Eccentric-orbit extreme-mass-ratio-inspiral radiation. II. 1PN correction to leading-logarithm and subleading-logarithm flux sequences and the entire perturbative 4PN flux

Abstract

In a recent paper we showed that for eccentric-orbit extreme-mass-ratio inspirals the analytic forms of the leading-logarithm energy and angular momentum post-Newtonian (PN) flux terms (radiated to infinity) can, to arbitrary PN order, be determined by sums over the Fourier spectrum of the Newtonian quadrupole moment. We further showed that an essential part of the eccentricity dependence of the related subleading-logarithm PN sequences, at lowest order in the symmetric mass ratio $\nu$, stems as well from the Newtonian quadrupole moment. Once that part is factored out, the remaining eccentricity dependence is more easily determined by black hole perturbation theory.

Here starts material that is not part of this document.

Surrogate-model predictions for materials that may not exist (not calculations):

Calculations on YPdScSe$_{3}$ (Cmcm) with ML-r²SCAN+rVV10, without spin-orbit coupling, averaged at 300 K, over all directions yield a mean hole mass of 0.55 mₑ. Calculations on Sr2Ho2TiNbIn2 (P-1) with ML-r2SCAN yield a plasma frequency of 1.67 eV.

In this paper we show how the sequences that are the 1PN corrections to the entire leading-logarithm series, namely terms that appear at PN orders $x^{3k+1} \log^k(x)$ and $x^{3k+5/2} \log^k(x)$ (for PN compactness parameter $x$ and integers $k\ge 0$), at lowest order in $\nu$, are determined by the Fourier spectra of the Newtonian mass octupole, Newtonian current quadrupole, and 1PN part of the mass quadrupole moments. We also develop a conjectured (but plausible) form for 1PN correction to the leading logs at second order in $\nu$. Further, in analogy to the first paper, we show that these same source multipole moments also yield nontrivial parts of the 1PN correction to the subleading-logarithm series, and that the remaining eccentricity dependence (at lowest order in $\nu$) can then more easily be determined using black hole perturbation theory. We use this method to determine the entire analytic eccentricity dependence of the perturbative (i.e., lowest order in $\nu$) 4PN non-log terms, $\mathcal{R}_4(e_t)$ and $\mathcal{Z}_4(e_t)$, for energy and angular momentum respectively.